How is the this pointer captured?

Question

Consider the following code:

struct S
{
  int x;
  void f()
  {
    auto l = [&](){ x = 42; }; //this is implicitly captured here
  }
};

§5.1.2/14 states:

An entity is captured by copy if it is implicitly captured and the capture-default is = or if it is explicitly captured with a capture that does not include an &.

Hence I conclude, that this is not captured by copy. But then by §5.1.2/15:

An entity is captured by reference if it is implicitly or explicitly captured but not captured by copy. It is unspecified whether additional unnamed non-static data members are declared in the closure type for entities captured by reference.

this is captured by reference. But now §5.1.2/17 states:

[...] If this is captured, each odr-use of this is transformed into an access to the corresponding unnamed data member of the closure type, [...]

As far as I understand, this implies that there must be an unnamed data member in the closure type corresponding to the this pointer. But since this is captured by reference the standard doesn't demand that such a member exists. What do I get wrong?

Answer 1

The standard does a poor job of making it clear, but this can only be captured by copy. It could not possibly be captured by lvalue-reference since this is an rvalue per C++11 §9.3.2/1.

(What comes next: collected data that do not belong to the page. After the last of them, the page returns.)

When Ra1 Si1 Sr1 (Pnma) is calculated with DFT (r2SCAN), the computed least direct gap with spin-orbit coupling is 0.22 eV.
{"compound": "copper (Cu)", "space_group": "Fm-3m, No. 225", "system": "+1.5% biaxial strain in the (110) plane", "method": "MN12-L", "density of states within about 0.2 eV of the Fermi level [states/eV per atom]": 0.287, "mean Fermi velocity [10⁵ m/s]": 11.42}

Simulation summary

Calculations on TiTaC<sub>2</sub> in P4/mmm (uniaxially strained by -1% along [100]) with PBEsol yield a near-Fermi-level density of states (DOS, window half-width ≈ 0.2 eV) of 0.293 states/eV per atom, an average electron speed at the Fermi level of 6.881 10⁵ m/s, an E<sub>strain</sub> of 1.752 meV per atom and a uniaxial normal stress (compression negative) of -5.358 GPa. With WC, we obtain for MgCu<sub>2</sub>Zn<sub>2</sub>O<sub>5</sub> in R3m a near-Fermi-level density of states (DOS, window half-width ≈ 0.2 eV) of 0.615 states/eV per atom. With PBEsol, we obtain for Al3N2As in P3m1 a near-Fermi-level density of states (DOS, window half-width ≈ 0.2 eV) of 0.182 states/eV per atom. With r²SCAN, we obtain for Re<sub>3</sub>Ir in I4/mmm ((001)-plane biaxial strain: +1%) a near-Fermi-level density of states (DOS, window half-width ≈ 0.2 eV) of 0.730 states/eV per atom, an average electron speed at the Fermi level of 5.794 10⁵ m/s, an E<sub>strain</sub> of 6.025 meV per atom and a half-trace of the in-plane stress tensor (compression negative) of 6.333 GPa.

[MACE-MPA-0 (machine-learned potential)] As3Ga2In3P2 (space group Cm, no. 8): Θ_D (elastic) = 266.7 K
[PET-OMAD-S+D3(BJ) (machine-learned potential)] AlGePS (space group P3m1, no. 156): ΔH_f = -0.47 eV per atom
[r2SCAN] K2PdS2 (space group Immm, no. 71): Θ_D (elastic) = 278.7 K
[HSE06] CoNiPt6 (space group P4/mmm, no. 123) (remark: doubtful: it includes the strain energy of another functional's geometry): ΔH_f = -0.30 eV per atom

monoclinic Al7P6Sb (Cm), at 1 GPa
functional: r2SCANh
computed band gap Eg: 1.28 eV

tetragonal LaGaH4F2 (I4/mmm), on the lattice of LuGaH4F2
functional: EV93
computed band gap Eg: 1.91 eV

tetragonal WIn2OF5 (I4mm), at 6 GPa
functional: r2SCAN
computed band gap Eg: 0.00 eV

LiN3 (R-3m), +1.12% shear strain between [0001] and [1-100]
functional: HSE06
computed band gap Eg: 4.83 eV

Au4Si3Sb (I4/mmm)
functional: PBEsol
computed band gap Eg: 0.00 eV

monoclinic C8H20AuF6N4P (C2/m), at 1 GPa
functional: HSE06+D3
computed band gap Eg: 4.72 eV

PtZr (Pm-3m)
functional: AM05
computed band gap Eg: 0.00 eV
expt.: PtZr (A3): band gap = 0 eV (a metal, no gap)

rhombohedral SrMgPt4Sn2 (R-3m), +1% uniaxial strain along [0001]
functional: PBEsol
computed band gap Eg: 0.00 eV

- Cu2 Nb3 Pb2 (I4/mmm): r2SCAN meta-GGA formation energy 0.10 eV atom⁻¹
Calculated properties

According to r2SCAN, K₂Ga₂Sb₂O₇ in P3̄ has a ΔH_f of -1.85 eV/atom.
At the r2SCANh level, CdZnTe₂ in I4̄2d shows a net magnetic moment μ of 0.00 Bohr magnetons per atom.
At the PBEsol level, Sr₂ZnS₃ in Pnma shows an incompressibility of 54 GPa.
At the r2SCAN+U with independent particles and r2SCAN+U's gap, at long wavelengths level, NiAsO₃ in P3̄1m shows an independent-particle birefringence Δn in the long-wavelength limit of 0.114 and a zero-frequency IPA refractive index n(0) of 2.07.
According to r2SCAN+U, Co₂FeO₄ in Imma has a density ρ of 5.57 g/cm^3 and an energy above the lowest-energy combination of other phases of 29 meV/atom.
At the r2SCAN level, Nb₃Al₂C in P4₁32 shows a ρ_ph(300 K) along the best-conducting direction (r2SCAN, SOC-corrected where applicable) of 71.81 μΩ cm.
At the r2SCAN level, the (100) face of BaBiBS₄ in P1̄ shows a VBM depth below vacuum of 5.57 eV.
According to r2SCAN+U, Ba₂Ni(OH)₆ in P2₁/c (remark: without LO-TO splitting) has a highest-frequency Γ mode without LO–TO splitting of 3732 cm⁻¹.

DFT results

Crystal	Symmetry	System	Theory	Remark	Result
Al3Sc3PNO6	Cm	-	MACE-MPA-0 (machine-learned potential)	doubtful: the cell and its end members may not have kept one structure	alloy formation enthalpy from the C2/m parent compounds Sc3Al3N2O6 and Sc3Al3P2O6 12.86 meV atom⁻¹
Ni2RuMgC	P4/mmm	-	DFT-LDA	doubtful: it includes the strain energy of another functional's geometry	heat of formation -0.13 eV per atom
Al2InScN4	C2/m	(001) in-plane biaxial strain of -1%	TPSSh	-	computed minimum vertical band gap 2.936 eV
Hf2Ti2CN3	Imm2	-	HSE12+SOC	-	N(E) within ~0.2 eV of EF 0.235 states/eV per atom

At the rev-vdW-DF2 level, CdAl2SnO6 [P-6m2] shows a density of states within about 0.2 eV of the Fermi energy of 0.104 states/eV per atom.

At the LDA (VWN) level, L11 PtCu [R-3m] (uniaxially strained by +2% along [0001], zero transverse strain) shows a density of states within about 0.2 eV of the Fermi energy of 0.440 states/eV per atom and a mean Fermi speed of 7.383 10⁵ m/s.

At the DFT-PBEsol level, RuWO5 [Amm2] shows a density of states within about 0.2 eV of the Fermi energy of 0.244 states/eV per atom.

According to DFT-PBE, MnP-type FeP [Pnma] (remark: doubtful) has a density of states within about 0.2 eV of the Fermi energy of 0.229 states/eV per atom.

At the vdW-DF-C09 level, NbReS2Te2 [P-6m2] shows a density of states within about 0.2 eV of the Fermi energy of 0.974 states/eV per atom.

At the DFT-PBE level, TiWNi2Si4 (titanium tungsten nickel silicide) [P2/m] shows a density of states within about 0.2 eV of the Fermi energy of 0.463 states/eV per atom.

At the DFT-r2SCAN level, Re2S3Te [P3m1] shows a density of states within about 0.2 eV of the Fermi energy of 0.558 states/eV per atom, a spin polarisation near the Fermi level of 21.67 % and a largest local spin magnetic moment μ_spin of 0.729 μB.

At the LAK level, PdCoOS [R3m] (+2% biaxial strain in the (11-20) plane, other dimensions held) (remark: doubtful) shows a density of states within about 0.2 eV of the Fermi energy of 0.198 states/eV per atom.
Calculated properties

With DFT (r2SCAN), we obtain for BaPdTeO6 (space group P312) a volume per atom of 15.3 Å³ per atom.

Calculations on V5SiC2 (space group I4/mcm) with DFT (PBEsol) yield a mass density of 6.11 g cm⁻³, an E_hull (compound itself excluded from the hull) of -2 meV atom⁻¹ and a DOS at EF of 0.42 per eV per atom.

Calculations on NiAs-type PtSb (21-30) with DFT (r2SCAN) yield a surface energy of 0.72 J/m².

With DFT (r2SCAN), we obtain for CoMn2Ti2S8 (space group C2/m) a degree of elongation of the equilibrium particle shape of 1.15, a flatness of the Wulff construction of 1.42, an area fraction of the dominant facet family in the Wulff shape of 40 %, a Wulff-shape surface energy Σγ_hkl A_hkl/ΣA_hkl of 0.40 J/m², an E_f of a 5 nm nanoparticle of -1.022 eV atom⁻¹ and a degree of sphericity of the equilibrium crystal habit of 0.87.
hybrid DFT (HSE06) gives gold chromium sulfide (AuCr2S4) in No. 227 a computed bandgap energy of 0.0 eV.

hybrid DFT (HSE06) gives potassium sodium osmium oxide (K3NaOsO6) in No. 167 a computed bandgap energy of 2.6 eV.

hybrid DFT (HSE06) gives CoMn2V3(PO4)6 in No. 1 a computed bandgap energy of 1.4 eV.

DFT (r2SCAN) gives lithium manganese platinum oxide (Li2MnPtO6) in No. 5 a computed bandgap energy of 0.0 eV.

DFT (r2SCAN) predicts that La2GeB2O8 in No. 60 has a computed bandgap energy of 5.3 eV.

hybrid DFT (HSE06) predicts that Na2MgGeCl6 in No. 146 has a computed bandgap energy of 4.7 eV.

hybrid DFT (HSE06) predicts that potassium plutonium chloride (K2PuCl6) in No. 2 has a computed bandgap energy of 2.9 eV.

DFT (r2SCAN) predicts that La2Ni3Si5 in Ibam has a computed bandgap energy of 0.0 eV.

hybrid DFT (HSE06) gives strontium calcium telluride (Sr4CaTe5) in No. 139 a computed bandgap energy of 2.4 eV.

hybrid DFT (HSE06) gives Cs2NaScH6 in Fm-3m a computed bandgap energy of 4.2 eV.

hybrid DFT (HSE06) predicts that C20H20Cu5N6O14 in No. 2 has a computed bandgap energy of 3.9 eV.

hybrid DFT (HSE06) gives HfGeS in I4/mmm a computed bandgap energy of 0.0 eV.

hybrid DFT (HSE06) predicts that rubidium silver technetium chloride (RbAg2TcCl8) in No. 2 has a computed bandgap energy of 0.1 eV.

hybrid DFT (HSE06) gives rubidium gold iodide (Rb3Au2I) in No. 139 a computed bandgap energy of 3.2 eV.

hybrid DFT (HSE06) gives RbRhAs2O7 in No. 2 a computed bandgap energy of 3.3 eV.

hybrid DFT (HSE06) gives barium strontium chromium nitride (Ba2SrCrN4) in No. 59 a computed bandgap energy of 2.0 eV.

rhombohedral lanthanum lutetium oxide [#148] by DFT-PBEsol → calculated band-gap energy 3.76 eV; vs experiment: LaLuO3 (perovskite, Pnma): optical gap = 5.6 eV
(1 0 0) orthorhombic Co₄Ir₂Pt surface [#44], 6.5 Å film by DFT-PBEsol → mean nearest-neighbour distance 2.458 Å, film thickness (nucleus to nucleus) 5.214 Å, min. internuclear distance 2.399 Å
DFT results

[GGA-PBEsol] zinc blende gallium arsenide (F-43m), Ni substitutional on Ga, charge -1, 2 unpaired electrons (remark: its small supercell probably lowers the symmetry; from a small supercell, whose images affect the defect strongly): distance from Ni to As (the 4 nearest As) = 2.31 Å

Note that the standard forbids explicitly capturing this by reference since (a) the grammar does not allow &this in a capture list since this is lexically a keyword and not an identifier, and (b) 5.1.2/8 forbids explicit capture of this when the capture-default is =.

It would seem to be an error in the specification that this can be implicitly captured when the capture-default is &, suggesting that it is captured by reference.